Tools About
Overview
The digital edition of the NVS aims to produce forward-looking scholarly tools for creating, reading, and displaying the complexity and connections of a variorum in a web-based environment. Our interfaces and applications make the most of the affordances of the medium while maximizing the research potential of networked and accessible archival resources. With our July 2021 launch, we introduce to the user the beta version of the Variorum Reader (and its affiliate, the Paratext Reader). On the backend, NVS editors are learning to use CoDHR’s web application, Corpora. In the coming years, we will continue to refine these tools and introduce ones, as outlined below. The design and research team, together with the board and editors, consider these efforts to be integral to the larger research mission of the NVS.
The Variorum Reader
The digital edition of the NVS features a visual and interactive reimagining of the apparatus of the variorum (play text, textual notes, and commentary). It associates a given play line to pertinent textual notes (referred to as “variants”) by visualizing their presence in the form of a histogram which compactly conveys variation over time throughout the editions fully collated by the editors. For any line with variants, a “disclosure triangle” appears to the left of the text, allowing the user to expand that aggregated view and see exactly how a given collated edition differs from the copy-text.
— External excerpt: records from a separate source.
Simulation summary

* surface reaction Mo(C2H5)Br3_ads → MoBr3_ads + C2H5_ads over Mo(110): harmonic transition-state theory on rev-vdW-DF2 (remark: this method missed its lab check on barriers; a lower path, on which other bonds change too, may exist; no saddle was found on the path; a reactant or product has no intact minimum; further bonds break past the saddle) lg(k_fwd/s⁻¹) at 200 °C 9.0, lg(k_fwd/s⁻¹) at 300 °C 9.9, lg(k_fwd/s⁻¹) at 400 °C 10.5
* reaction BC* → B* + C* on Ru/Si-terminated CsCl-type RuSi(110): harmonic transition-state theory on optB88-vdW//rev-vdW-DF2 (remark: the same calculation in rev-vdW-DF2 missed its lab check on barriers; the surface itself rearranges) lg(k_fwd/s⁻¹) at 200 °C -1.2, lg(k_fwd/s⁻¹) at 300 °C 1.3, lg(k_fwd/s⁻¹) at 400 °C 3.1
* surface reaction CH3CH2CH2CH3_ads → CH3CH2CH2CH2_ads + H_ads on single-crystal Ir(111): harmonic transition-state theory on RPBE//rev-vdW-DF2 (remark: the reactant is unbound in this method, so this means little) lg(k_fwd/s⁻¹) at 200 °C 4.6, lg(k_fwd/s⁻¹) at 300 °C 5.9, lg(k_fwd/s⁻¹) at 400 °C 6.9
* the reaction SiHCl* → SiH* + Cl* on Ru(0001): harmonic transition-state theory on r²SCAN+rVV10//rev-vdW-DF2 (remark: the same calculation in rev-vdW-DF2 missed its lab check on barriers; the barrier may be far too high, as the path may not begin at the reactant's lowest pose) lg(k_fwd/s⁻¹) at 200 °C 8.4, lg(k_fwd/s⁻¹) at 300 °C 9.1, lg(k_fwd/s⁻¹) at 400 °C 9.6, log10 of the reverse rate coefficient in s⁻¹ per surface site at 300 °C, for unit coverages of the reacting species 5.2
* surface reaction NH3(ads) + Cl(ads) → NH2(ads) + HCl(ads) on Si-terminated IrSi(011) (lattice parameters b < a < c): harmonic transition-state theory on rev-vdW-DF2 (remark: this method missed its lab check on barriers) log10 of the forward rate constant in s⁻¹ at 200 °C, per site at unit coverages 0.5, log10 of the forward rate constant in s⁻¹ at 300 °C, per site at unit coverages 2.9, log10 of the forward rate constant in s⁻¹ at 400 °C, per site at unit coverages 4.6, log10 of the reverse rate coefficient in s⁻¹ per surface site at 300 °C, for unit coverages of the reacting species 12.4
* the reaction CHCHCCHCHO* → CHCHCCHCO* + H* on Cu(111): harmonic transition-state theory on rev-vdW-DF2 (remark: this method missed its lab check on barriers) lg(k_fwd/s⁻¹) at 200 °C 6.1, lg(k_fwd/s⁻¹) at 300 °C 7.4, lg(k_fwd/s⁻¹) at 400 °C 8.3, log10 of the reverse rate coefficient in s⁻¹ per surface site at 300 °C, for unit coverages of the reacting species 10.1
* reaction Ru(Me-amd)2(CO)2* → Ru(Me-amd)2(CO)* + CO* on Al-terminated RuAl(100), Me-amd: N,N'-dimethylacetamidinate: harmonic transition-state theory on rev-vdW-DF2 (remark: this method missed its lab check on barriers; DFT didn't follow the whole path) lg(k_fwd/s⁻¹) at 200 °C 3.4, lg(k_fwd/s⁻¹) at 300 °C 5.1, lg(k_fwd/s⁻¹) at 400 °C 6.4, log10 of the reverse rate coefficient in s⁻¹ per surface site at 300 °C, for unit coverages of the reacting species -12.3, log10 of the reactive uptake coefficient per gas-surface collision at T = 300 °C 0.0
* the reaction CHCHCCHCHC* → CCHCHC* + C2H2* on W(110): harmonic transition-state theory on RPBE//rev-vdW-DF2 lg(k_fwd/s⁻¹) at 200 °C 9.0, lg(k_fwd/s⁻¹) at 300 °C 9.7, lg(k_fwd/s⁻¹) at 400 °C 10.3, log10 of the reverse rate coefficient in s⁻¹ per surface site at 300 °C, for unit coverages of the reacting species -1.6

Within the text for a given line are also highlights which denote the presence of commentary relevant to the highlighted word(s). Clicking on those highlights scrolls the commentary pane to the right such that the user can see commentary pertinent to the highlighted text. Throughout the commentary, various play lines, collated editions, bibliographic entries, and sections of the appendices are referenced. Those references appear as links, and the user is able to click on those links in order to summon further information appearing in the form of pop-up modals which can be left open and moved around on the screen.
The reader is also afforded the opportunity to search the play text, variants, and commentary using three modes of searching. The default “fuzzy” search makes use of Early Modern English synonyms, so that the user can use modern spellings for words and still find their equivalents as spelled using earlier conventions—i.e. a search for “sleepy drinks” in The Winter’s Tale will show results for “sleepie drinkes,” etc. The “exact” search only matches on exact spellings of search terms. The “wildcard” search allows you to make use of the asterisk (*) to look for results based on partial matches—i.e. a search for “kin*” will show results for “kin,” “king,” “kingdom,” etc.
The Variorum Reader is currently in beta. More work is to be done before the reader will be fully accessible to screen readers, will work seamlessly across all browsers (including mobile devices in portrait mode), and will be fully vetted in terms of the accuracy of the synthetically produced variants. At present, accessing the Variorum Reader on Google Chrome from a laptop or desktop computer provides the best experience.
The Paratext Reader
The digital NVS also features a reader for the paratexts of a given edition, including the Front Matter, Bibliography, and Appendix. The user is offered a table of contents for navigating the various sections of a given paratext, and throughout the text (particularly of the Appendix), references to other material appear as links which, when clicked on, summon pop-up modals containing additional information which can be left open and repositioned.
The Paratext Reader is also in beta. The Appendix in particular features a wealth of information, whether it be a list of conjectural notes, the reproduction of primary sources, and explications of the provenance and history of a particular play. The act of appropriately displaying these disparate forms of content is an ongoing effort.
Future Tools
Envisioned by the design team for the digital edition of the NVS is a suite of research tools including an advanced search across multiple editions; visualizations of search results (such as a character-based frequency plot which will convey what characters most frequently use search terms in their speeches); the ability to sort and filter play lines, textual notes, and commentary in tabular format; and the ability to download raw versions of the data as JSON or TEI. We also hope to integrate external sources of information about a given play line or bibliographic entry.
Also forthcoming are tools for building future digital editions of the NVS. Aside from providing web-based tools for creating appropriately marked-up commentary notes and paratexts, plans include affordances for collated editions to be OCR’d, hand corrected, and lineated. This will allow for collations to occur automatically, saving decades of time compared to the conventional methods of collating a variorum.